I stayed calm, went inside, and the same young lady was still there. I showed her my phone and say “You charged me $200 twice! My account is now in over-draft!” With a strange look on her face, she mumbled something that I could not understand and rushed to the back of the post office. A few minutes later, an older man appeared. He told me that he can do nothing on his end to return my money, that he will have to call Nashville to figure it out. This made absolutely NO sense to me. So, I waited while he returned to his office.
Finally, I’m fed up with waiting. I returned to my car and called Paypal to explain my plight. Just as my call was going through, the gentleman appeared at my window. Again, he tells me he cannot refund my money, that I need to get with Paypal and tell them to cancel the transaction.

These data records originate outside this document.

Relaxed surfaces of W2CoB2 (Immm)

Miller indices refer to the conventional cell with roughly a = 3.2 Å, b = 4.5 Å, c = 7.0 Å. A slab's termination, or an adsorbate's site, needn't be the most stable one. Unless it was free, the lattice is the bulk crystal's, which may come from another functional.

A (112) slab (12 B, 6 Co and 12 W atoms), relaxed in r2SCAN:
30
Lattice="4.4884 0 0 -1.1788 5.408 0 0 0 26.0696" pbc="T T F"
B -0.56 4.501 7.43
B 0.535 3.159 7.689
Co 0.615 1.105 7.827
W 2.839 2.528 7.775
W 1.717 5.088 8.042
B 1.784 1.118 9.475
W -0.583 4.553 9.722
Co 1.63 3.126 9.85
W 3.945 1.753 10.097
B 1.571 5.153 10.317
B 2.878 3.23 11.532
W 1.705 1.244 11.792
Co 2.789 5.242 11.977
W 0.567 3.829 12.201
B 3.855 1.854 12.43
B -0.462 5.324 13.64
W 2.825 3.349 13.869
Co 0.603 1.935 14.092
W 2.866 0.525 14.278
B 0.514 3.947 14.538
B 1.821 2.025 15.753
W 0.626 0.016 15.973
Co 1.762 4.051 16.22
W -0.513 2.625 16.347
B 2.787 0.651 16.595
W 1.676 2.089 18.027
Co 3.956 0.665 18.243
W 0.553 4.649 18.295
B 2.857 4.018 18.381
B -0.536 2.677 18.64

A (121) slab (12 B, 6 Co and 12 W atoms), relaxed in r2SCAN:
30
Lattice="4.4884 0 0 -0.0414 6.3402 0 0 0 24.3834" pbc="T T F"
B 2.757 2.892 7.598
W 2.803 5.169 7.561
Co 3.921 1.187 7.794
B 0.612 5.806 7.837
W 0.524 3.55 8.148
W 1.711 1.181 9.017
B 1.548 5.195 9.397
Co 2.809 3.547 9.576
B 4.038 1.891 9.671
W 3.9 5.902 9.879
W 0.594 3.549 10.924
B 0.523 1.238 11.106
Co 1.695 5.927 11.299
B 2.928 4.271 11.472
W 2.836 1.933 11.642
W 3.969 5.916 12.742
B 3.877 3.579 12.911
Co 0.621 1.922 13.084
B 1.834 0.271 13.277
W 1.723 4.3 13.459
W 2.905 1.947 14.504
B 2.767 5.959 14.712
Co 3.995 4.303 14.807
B 0.768 2.655 14.986
W 0.647 0.328 15.367
W 1.793 4.3 16.235
B 1.704 2.043 16.546
Co 2.926 0.322 16.59
W 4.002 2.681 16.822
B 4.048 4.957 16.786

A (013) slab (12 B, 6 Co and 12 W atoms), relaxed in r2SCAN:
30
Lattice="3.1665 0 0 1.5833 7.6719 0 0 0 26.4208" pbc="T T F"
B 1.583 4.934 7.61
W 3.167 0.953 7.878
Co 3.167 3.713 7.932
W 3.167 6.361 8.199
B 1.583 2.457 8.524
B 1.583 0.812 9.467
W 1.583 4.573 9.874
Co 1.583 7.273 10.073
W 3.167 2.3 10.282
B 3.167 6.098 10.665
B 3.167 4.439 11.562
W 1.583 0.592 11.94
Co 1.583 3.247 12.162
W 1.583 5.918 12.391
B 3.167 2.077 12.786
B 3.167 0.404 13.635
W 3.167 4.235 14.03
Co 3.167 6.906 14.259
W 1.583 1.889 14.481
B 1.583 5.713 14.859
B 1.583 4.055 15.755
W 3.167 0.181 16.139
Co 3.167 2.879 16.347
W 3.167 5.58 16.547
B 1.583 1.669 16.954
B 1.583 0.024 17.896
W 1.583 3.792 18.221
W 3.167 1.527 18.543
Co 1.583 6.439 18.489
B 3.167 5.219 18.811

A (010) slab (24 B, 12 Co and 24 W atoms), relaxed in r2SCAN with the first 22 atoms held:
60
Lattice="6.3331 0 0 0 7.0674 0 0 0 28.3592" pbc="T T F"
B 0 0 11.91
B 3.167 0 11.91
B 1.583 3.534 12.301
B 4.75 3.534 12.301
Co 1.583 0 13.24
Co 4.75 0 13.24
W 0 2.112 13.24
W 3.167 2.112 13.24
W 0 4.955 13.24
W 3.167 4.955 13.24
B 1.583 3.534 14.18
B 4.75 3.534 14.18
B 0 0 14.571
B 3.167 0 14.571
W 1.583 1.422 15.51
W 4.75 1.422 15.51
Co 0 3.534 15.51
Co 3.167 3.534 15.51
W 1.583 5.646 15.51
W 4.75 5.646 15.51
B 0 0 16.449
B 3.167 0 16.449
B 0 0 7.967
B 1.589 3.534 7.984
B 4.744 3.534 7.984
Co 1.736 0 8.692
Co 4.597 0 8.692
W 3.167 2.134 8.74
W 0 2.151 8.677
W 0 4.917 8.677
W 3.167 4.934 8.74
B 1.583 3.534 9.736
B 4.75 3.534 9.736
B 0 0 9.918
B 3.167 0 10.096
W 1.574 1.422 10.957
W 4.759 1.422 10.957
Co 0 3.534 10.981
Co 3.167 3.534 10.992
W 1.574 5.645 10.957
W 4.759 5.645 10.957
B 1.595 3.534 16.859
B 4.738 3.534 16.859
Co 1.616 0 17.774
Co 4.717 0 17.774
W 0 2.107 17.795
W 3.167 2.087 17.815
W 0 4.96 17.795
W 3.167 4.98 17.815
B 1.599 3.534 18.791
B 4.734 3.534 18.791
B 0 0 18.994
B 3.167 0 19.24
W 1.507 1.423 19.971
W 4.826 1.423 19.971
Co 0 3.534 19.993
W 1.507 5.644 19.971
W 4.826 5.644 19.971
Co 3.167 3.534 20.054
B 0 0 20.794

A (125) slab (20 B, 10 Co and 20 W atoms), relaxed in r2SCAN:
50
Lattice="6.3403 0 0 3.1191 7.1406 0 0 0 25.0314" pbc="T T F"
B 4.117 4.639 7.528
W 5.122 0.483 7.615
B 2.82 0.798 7.626
Co 3.674 2.697 7.558
W 8.336 4.896 7.667
B 6.528 6.352 8.088
Co 5.889 4.389 8.453
W 1.293 2.283 8.567
W 4.338 6.614 8.57
B 5.291 2.458 8.705
B 5.919 1 9.624
W 3.581 4.041 9.727
W 3.589 1.197 9.777
B 7.567 4.28 9.805
Co 8.28 6.2 9.76
B 1.925 2.767 10.723
Co 1.216 0.819 10.817
W 5.95 2.971 10.835
W 5.936 5.82 10.78
B 3.61 6.044 10.902
B 4.304 4.544 11.861
W 5.195 0.477 11.966
Co 3.587 2.608 11.974
W 8.325 4.749 11.985
B 2.874 0.66 12.061
W 1.222 2.236 13.046
B 6.673 6.325 12.971
Co 5.96 4.377 13.058
W 4.352 6.509 13.066
B 5.244 2.441 13.17
B 5.937 0.942 14.129
W 3.597 4.014 14.196
Co 8.331 6.166 14.214
W 3.612 1.166 14.252
B 7.623 4.219 14.308
B 1.98 2.706 15.227
Co 1.267 0.785 15.271
W 5.967 2.944 15.304
W 5.959 5.789 15.255
B 3.629 5.986 15.407
B 4.256 4.528 16.326
W 5.209 0.372 16.462
W 8.254 4.703 16.464
Co 3.658 2.597 16.579
B 3.019 0.634 16.944
W 1.211 2.089 17.365
B 6.728 6.188 17.405
W 4.426 6.502 17.416
B 5.431 2.347 17.504
Co 5.874 4.288 17.474

A (110) slab (24 B, 12 Co and 24 W atoms), relaxed in r2SCAN:
60
Lattice="5.535 0 0 0 7.0674 0 0 0 30.323" pbc="T T F"
Co 1.771 3.534 7.486
B 5.366 3.534 7.995
B 2.482 0 8.051
W 0.952 1.46 8.718
W 3.724 2.105 8.711
W 3.724 4.962 8.711
W 0.952 5.607 8.718
B 4.826 0 9.259
B 2.039 3.534 9.434
Co 2.853 0 10.003
Co 0.029 3.534 10.068
B 0.829 0 10.497
B 3.562 3.534 10.479
W 4.668 1.413 11.243
W 4.668 5.654 11.243
W 1.9 2.104 11.258
W 1.9 4.964 11.258
B 2.998 0 12.04
B 0.252 3.534 12.063
Co 3.774 3.534 12.54
Co 0.991 0 12.565
B 4.54 0 13.099
B 1.786 3.534 13.107
W 2.872 1.42 13.864
W 0.101 2.11 13.862
W 0.101 4.957 13.862
W 2.872 5.647 13.864
B 1.192 0 14.626
B 3.956 3.534 14.616
Co 4.73 0 15.16
Co 1.962 3.534 15.163
B 2.735 0 15.707
B 5.499 3.534 15.697
W 1.056 1.424 16.461
W 3.82 2.113 16.459
W 3.82 4.954 16.459
W 1.056 5.644 16.461
B 4.905 0 17.216
B 2.152 3.534 17.224
Co 2.917 0 17.783
Co 0.166 3.534 17.758
B 0.905 0 18.26
B 3.693 3.534 18.283
W 4.792 1.43 19.065
W 2.024 2.121 19.08
W 2.024 4.947 19.08
W 4.792 5.637 19.065
B 3.13 0 19.844
B 0.328 3.534 19.825
Co 1.128 0 20.255
Co 3.839 3.534 20.32
B 4.653 0 20.889
B 1.865 3.534 21.064
W 2.968 1.429 21.612
W 0.205 2.073 21.605
W 0.205 4.994 21.605
W 2.968 5.639 21.612
B 1.325 0 22.328
B 4.209 3.534 22.272
Co 4.921 0 22.837

A (011) slab (16 B, 8 Co and 16 W atoms), relaxed in r2SCAN:
40
Lattice="4.4884 0 0 2.2545 5.926 0 0 0 30.0184" pbc="T T F"
Co 1.662 0.64 7.527
B 4.882 1.827 8.514
B 3.73 4.793 8.505
W 2.712 2.684 8.571
W 6.083 5.711 8.558
W 4.989 3.569 9.993
W 1.604 0.599 10.099
B 3.928 1.478 10.054
B 2.8 4.449 10.072
Co 2.708 2.719 11.19
Co 6.069 5.672 11.19
B 2.595 0.981 12.317
W 4.927 1.857 12.328
B 5.97 3.942 12.3
W 3.808 4.818 12.329
B 1.64 0.619 13.898
W 2.682 2.704 13.873
B 5.021 3.584 13.884
W 6.055 5.666 13.866
Co 4.9 1.854 15.008
Co 3.788 4.805 15.01
B 0.304 0.114 16.12
B 3.667 3.075 16.134
W 1.517 3.955 16.146
W 2.633 0.993 16.152
W 4.88 1.841 17.69
B 2.718 2.717 17.718
W 3.761 4.802 17.69
B 6.093 5.678 17.701
Co 2.619 0.987 18.829
Co 5.98 3.94 18.828
W 0.341 0.134 19.919
B 1.4 2.21 19.947
W 3.699 3.09 20.025
B 4.759 5.181 19.964
W 5.976 3.975 21.447
W 2.605 0.948 21.461
B 4.958 1.866 21.513
B 3.806 4.832 21.504
Co 0.283 0.094 22.492

A (123) slab (16 B, 8 Co and 16 W atoms), relaxed in r2SCAN:
40
Lattice="4.4884 0 0 -0.0619 7.7919 0 0 0 26.059" pbc="T T F"
W 0.581 7.755 7.632
B 2.658 0.719 7.899
Co 2.858 6.477 7.973
B 2.825 4.432 8.121
W 0.629 5.201 8.562
W 1.758 2.58 8.86
B 3.926 3.302 8.914
Co 3.981 1.281 9.346
B 4.003 6.965 9.57
W 1.692 7.717 9.996
W 2.825 5.12 10.306
B 0.5 5.856 10.749
Co 0.556 3.785 10.816
B 0.71 1.764 10.973
W 2.85 2.538 11.397
W 3.943 7.723 11.73
B 1.654 0.694 12.186
Co 1.72 6.409 12.319
B 1.805 4.356 12.408
W 3.981 5.101 12.879
W 0.631 2.514 13.18
Co 2.892 1.206 13.74
B 2.807 3.259 13.651
B 2.958 6.921 13.873
W 0.607 7.684 14.329
W 1.762 5.077 14.662
B 3.902 5.851 15.086
Co 4.056 3.83 15.243
B 4.113 1.759 15.31
W 1.787 2.495 15.753
W 2.859 7.69 16.063
B 0.61 0.65 16.489
Co 0.632 6.334 16.713
B 0.686 4.313 17.145
W 2.855 5.035 17.199
W 3.983 2.414 17.497
B 1.787 3.183 17.938
Co 1.754 1.139 18.086
B 1.954 6.897 18.16
W 3.969 7.652 18.427

A (011) slab (8 B, 4 Co and 8 W atoms), relaxed in r2SCAN with the first 7 atoms held:
20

I returned home with that all too familiar feeling of my heart dropping into my stomach. I had just been duped. I couldn’t prove it, but my gut feeling is always correct. After everything that I have been through in my life, there’s no doubt in my mind that the young woman and the older man were both in on what had happened to me. That extra $200 transaction was no mistake. They knew exactly what they were doing, and my guess is they have done it before. Perhaps to a friendly older lady, who isn’t paying attention to their every move. I was furious at this point.
I called Paypal customer service, and a very kind young man answered my call. I told him the entire story and he validated my own thoughts. He too said the whole scenario sounded quite “fishy”. He felt I had been robbed. He immediately filed for an investigation.
I have had my Paypal account for about 10 years and I have to say they have never, not once, disappointed me. Any issue I have ever had, whether my fault or not, they have been there to help, not only in a professional manner, but a very kind manner as well. The young man working there on this day was so very caring about the way I was feeling and gave me solid advice on how to get through my ordeal. I was expecting it to take days for my account to be cleared, but they did it in less than 24 hours. I am sure I have that nice young man to thank for that.
What happened to me that day at the post office hit me hard. The last thing in the world I needed was for someone to take advantage of me. I count pennies to make it through every month, and I thank God for every penny. I do not have extra money in my account for emergencies. When I felt robbed, it cut me like a knife! I cried, I was angry, and I prayed through it all.
Why do things like what happened to me affect me so deeply? I know I am not alone in the way I feel. Surely there are other people out there that are just as sensitive. My daughter Chelsea once told me that I am too trusting for my own good. Perhaps I am, but to be non-trusting, and miss the chance of meeting a wonderful human being, would be such a tragedy.